I’ll ask my parents about the “honor of your presence” or “company” thing. My family insisted on a religious ceremony by a pastor, so I’ll see if they will get mad if I change that. Whatever makes everyone happy!
Post # 10
oh! and should I put “reception to follow” or is that pretty much assumed?
Post # 11
we have all contributed to the wedding, Fiance and I, my parents, and his parents so we put on our invites “together with their parents, our names, Invite you to……” I didnt want just my parents names b/c we are all in it together, Just an idea…
Post # 12
I was going to ask where the reception was! I would definitely include a note that says reception to immediately follow.
The other poster is right about only requesting the honor of your presence in a house of worship. Even if you’re getting married by a religious officiant somewhere else, you would request the pleasure of their company.
Post # 13
I loove the tree, I don’t like the fact it’s blue. My vote is make tree green and tie in the teal color with borders or something else.
Post # 14
@calypso522: Looks great! I’ve looked into the “honor of your presence” thing and it doesn’t have to do with whether it’s actually in a house of worship – it has to do with whether it’s a religious ceremony. We are having a religious ceremony at a vineyard, and we are using “honor of your presence.” So, I think you’re good with the current wording if you like it.
Post # 15
Here it is with bolded black names. Thanks for suggesting that!
I was thinking about having “together with our parents” but honestly, my parents would probably kill me if I cut out thier names, lol. I’m their only child and they are very possessive. My mom even kept my college diploma since she “paid” for it. yeah. lol
PS: I have two first names and one middle name, that’s why it seems like my last name is on there!
Post # 16
@calypso522: I like it much better with the black font and bolded.

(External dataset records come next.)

Ti3Rh6Sn2Ge [Immm]; r2SCAN; density 9.849 g/cm³; mean distance to the nearest neighbour 2.649 Å; lattice constant a 4.093 Å; lattice constant b 7.172 Å; lattice constant c 12.30 Å; mean distance from Sn to its 12 nearest neighbours 2.819 Å
Pd7InSb2As2 [C2/m], neutral Sb interstitial, 48-atom cell, from the pure elements; PET-MAD-S 1.6 (machine-learned potential); formation energy 0.83 eV
Co4Pd [R-3m], (11-20) surface plane, 6.3 Å thin film; HSEsol; work function 4.50 eV
Pb2Sn2S3Te [Amm2]; r²SCAN+rVV10; mean electron effective mass 0.27 m_e
Ca2TaNb3Ru6 [I4mm]; HSE12s; density of states within about 0.4 eV of the Fermi level 0.388 states/eV per atom; energy of mixing from CaNb2Ru3 and CaTa2Ru3 in the P4/mmm structure 0.583 meV/atom
LaCaAu2Ga2 [C2/m]; SevenNet-0 (machine-learned potential); volume 23.3 Å³/atom
SrCo2Ga2, film with its surfaces parallel to the (100) planes, ca. 10 Å thick, outermost gallium exchanged for cadmium; PBEsol; calculated band gap 0.00 eV
ScHfCuGa [F-43m]; PBEsol; elastic constant C12 99.14 GPa; elastic constant C44 68.47 GPa; largest spin moment on one atom 0.115 μB; Poisson's ratio (Hill average) 0.328; longitudinal speed of sound in a polycrystal 4.499 km/s; transverse speed of sound in a polycrystal 2.276 km/s
NaAg3TiTe4 [P-43m], substitutional manganese on the silver site (Mn_Ag), 1 in every 12 substituted; r2SCAN; calculated widest gap near the Fermi level 0.558 eV; calculated gap between filled and empty levels 0.153 eV
CuZn2Al [I4/mmm]; PET-OMAD-S (machine-learned potential) (remark: without LO-TO splitting); highest zone-center phonon frequency 296 cm-1
Al4N3P [Pm]; SevenNet-l3i5 (machine-learned potential); formation energy -1.02 eV/atom
Zr2Pt4S6AsSe5 [Cm], close pair; GFN1-xTB (tight binding) (remark: doubtful: it includes the strain energy of another functional's geometry); interaction energy of the pair (negative for attraction) 0.355 eV
LiNbO3-type MgTiO3 [R3c]; PBEsol; bulk modulus 171 GPa; vs experiment: MgTiO3 (R-3): bulk modulus = 161 GPa (single crystal, high-pressure single-crystal X-ray diffraction)
ε-indium monoselenide, substitutional chromium on the selenium site (Cr_Se) (site 1 of 2), 1 in every 16 substituted; r²SCAN+rVV10; net spin moment of the cell 4 μB; largest spin moment on one atom 4.088 μB
ThFe2Si2 [I4/mmm], (100) surface plane, 4.0 Å thin film; r2SCAN; net magnetic moment 0.53 μB/atom
anticotunnite magnesium silicide, substitutional lead on the magnesium site (Pb_Mg) (12-fold site), 1 in every 16 substituted; rev-vdW-DF2 (remark: doubtful: it includes the strain energy of another functional's geometry); substitution energy 1.35 eV
Ba4AgAs [P2/m]; PBEsol; density of states within about 0.4 eV of the Fermi level 1.087 states/eV per atom
BaTiO3 [Amm2], Gd substituting for Ti, 1 in 8; HSE06; calculated widest gap near the Fermi level 3.800 eV; calculated gap between filled and empty levels 0.000 eV; net spin moment of the cell 6 μB; largest spin moment on one atom 6.826 μB; vs experiment: undoped BaTiO3 (tetragonal, P4mm): band gap = 3.3 eV
Heusler TaCo2Al, substitutional scandium on the tantalum site (Sc_Ta), 1 in every 8 substituted; MACE-MPA-0 (machine-learned potential); substitution energy -0.82 eV
Pb4Hf3TiO12 [Pm]; HSE06; formation energy -2.52 eV/atom
Ca3PbH2 [Cmcm], (110) surface plane, 13.9 Å thin film; BEEF-vdW; electron affinity 3.08 eV
BaMgAgAl [R3m]; r2SCAN; volume 29.5 Å³/atom
A15 niobium-germanium; OFR2; density of states within about 0.4 eV of the Fermi level 1.103 states/eV per atom
CaCoNiGe2 [I-4m2]; r2SCAN; volume 16.3 Å³/atom
AgBi2O3F [P21/m], (010) surface plane, 8.9 Å thin film; HSEsol+SOC; calculated smallest direct gap 2.918 eV
Ca3NiGa3 [P-1], substitutional sodium on the calcium site (Na_Ca) (next to 6 Ga and 2 Ni), 1 in every 12 substituted; r2SCAN; density of states within about 0.4 eV of the Fermi level 0.600 states/eV per atom
AlIn2N2P [Imm2]; MACE-MPA-0 (machine-learned potential); shear modulus (Hill average) 34.52 GPa; Young's modulus (Hill average) 92.98 GPa; Poisson's ratio (Hill average) 0.347; longitudinal speed of sound in a polycrystal 5.330 km/s; transverse speed of sound in a polycrystal 2.581 km/s; elastic Debye temperature 336.8 K
ordered GeSe0.25S0.75 [Cm]; vdW-DF; calculated band gap 0.60 eV
SrPt2In3 [Cmcm], (110) surface plane, 20.2 Å thin film; PBEsol (remark: doubtful); density of states within about 0.2 eV of the Fermi level 0.394 states/eV per atom
ZrNi5Si [P4/mmm], substitutional iron on the nickel site (Fe_Ni) (12-fold site), 1 in every 20 substituted; HISS; density of states within about 0.4 eV of the Fermi level 0.123 states/eV per atom
HfSe2 [Pca21]; PET-OMAD-S (machine-learned potential); volume 22.1 Å³/atom
TiVRuSn [F-43m]; HSE06; net magnetic moment 0.75 μB/atom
First-principles data

With PBE0, we obtain for cubic GaVCo2 (Fm-3m) a net magnetic moment of 0.50 μB per atom. In experiments on it, the saturation moment per atom is 0.487 μB (L2_1).
Calculations on Ba2YCu4O8 (Cmmm) with r2SCAN (remark: in its own antiferromagnetic order) yield a net magnetic moment of 0.00 μB per atom.
Calculations on EuVO4 (I41/amd) with LDA yield a net magnetic moment of 1.00 μB per atom.
Calculations on MAX-phase V2GeC with PBE+D3 yield a net magnetic moment of 0.00 μB per atom.
Calculations on half-Heusler SnPtMn with revPBE yield a net magnetic moment of 1.26 μB per atom. Experimentally, SnPtMn (F-43m) has a saturation moment per atom of 1.14 μB (C1b).
With SCAN, we obtain for hexagonal V6BaO11 (P6_3/mmc) a net magnetic moment of 0.56 μB per atom.
With LDA, we obtain for V2CAs MAX phase a net magnetic moment of 0.00 μB per atom.
With PBE0, we obtain for trigonal RbFeMo2O8 (rubidium iron molybdate) (P-3m1) (remark: in its own antiferromagnetic order) a net magnetic moment of 0.00 μB per atom.
Calculations on hcp Tb (P63/mmc) with LDA (remark: 4f moments left out) yield a net magnetic moment of 0.00 μB per atom. Experiment gives it a saturation moment per atom of 9.34 μB (magnetization).
With MS2, we obtain for B2 LuIr (Pm-3m) a net magnetic moment of 0.00 μB per atom.
Calculations on almandine garnet Al2Fe3Si3O12 with RPBE yield a net magnetic moment of 0.20 μB per atom.
With SCAN, we obtain for URu2Si2 (I4/mmm) a net magnetic moment of 0.46 μB per atom.
Calculations on monoclinic CuCdSe2O6 (P2_1/c) with PBEsol (remark: in its own antiferromagnetic order) yield a net magnetic moment of 0.00 μB per atom.
Calculations on AlB2-type uranium diboride with MS2 yield a net magnetic moment of 0.00 μB per atom.
Calculations on lacunar spinel Nb4GaS8 with BEEF-vdW yield a net magnetic moment of 0.00 μB per atom.
Calculations on cubic Laves phase Zn2Hf with rVV10 yield a net magnetic moment of 0.20 μB per atom.
Calculations on tetragonal Ag2Gd (I4/mmm) with PBE0 (remark: in its own antiferromagnetic order) yield a net magnetic moment of 0.00 μB per atom.
Calculations on delta-titanium dihydride (Fm-3m) with RPBE yield a net magnetic moment of 0.04 μB per atom.
Calculations on Ni2MnIn (Fm-3m) with r2SCAN+rVV10 yield a net magnetic moment of 1.20 μB per atom. As measured, it has a saturation moment per atom of 1.028 μB (5 K, SQUID magnetometry).
With vdW-DF3-opt2, we obtain for orthorhombic Fe7C3 (Pnma) a net magnetic moment of 1.15 μB per atom.
With BEEF-vdW, we obtain for tetragonal triuranium silicide a net magnetic moment of 0.00 μB per atom.
With HSE06, we obtain for cubic Ni3Si (trinickel silicide) (Pm-3m) a net magnetic moment of 0.06 μB per atom.
With rev-vdW-DF2, we obtain for orthorhombic Rh2Si (Pnma) a net magnetic moment of 0.00 μB per atom.
With PBE, we obtain for LiCa3OsO6 (R-3c) (remark: in its own antiferromagnetic order) a net magnetic moment of 0.00 μB per atom.
With OFR2, we obtain for bcc iron (Im-3m) a net magnetic moment of 2.14 μB per atom. Experimentally, it has a saturation moment per atom of 2.2 μB (bcc, 0 K).
With MS2, we obtain for joegoldsteinite (manganese thiochromite) a net magnetic moment of 0.14 μB per atom. In the lab, it shows a saturation moment per atom of 0.186 μB (spinel, low temperature, canted Mn sublattice).
With rev-vdW-DF2, we obtain for spinel tricobalt tetroxide (remark: in its own antiferromagnetic order) a net magnetic moment of 0.00 μB per atom.
With BLYP, we obtain for rock salt uranium mononitride a net magnetic moment of 0.73 μB per atom.
With PBEsol, we obtain for orthorhombic yttrium orthoferrite (remark: in its own antiferromagnetic order) a net magnetic moment of 0.00 μB per atom.
Calculations on Pd2MnSn (Fm-3m) with AM05 yield a net magnetic moment of 1.02 μB per atom. In experiments on Pd2MnSn (Fm-3m), the saturation moment per atom is 1.058 μB (saturation magnetisation).
Calculations on Ba2NiWO6 (Fm-3m) with revPBE+D3 (remark: in its own antiferromagnetic order) yield a net magnetic moment of 0.00 μB per atom.
With revPBE+D3, we obtain for MnP-type cobalt monophosphide a net magnetic moment of 0.00 μB per atom.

My wedding is being funded by both sets of parents (I am paying for some other things but don’t really want to get rid of the parent’s names, either) so I put:
my parents’ names
his parents’ names
request the pleasure of your company
at the marriage of their children
I would say that if the groom’s parents are paying a significant amount, they should probably be on the invitation. It might be a nice touch.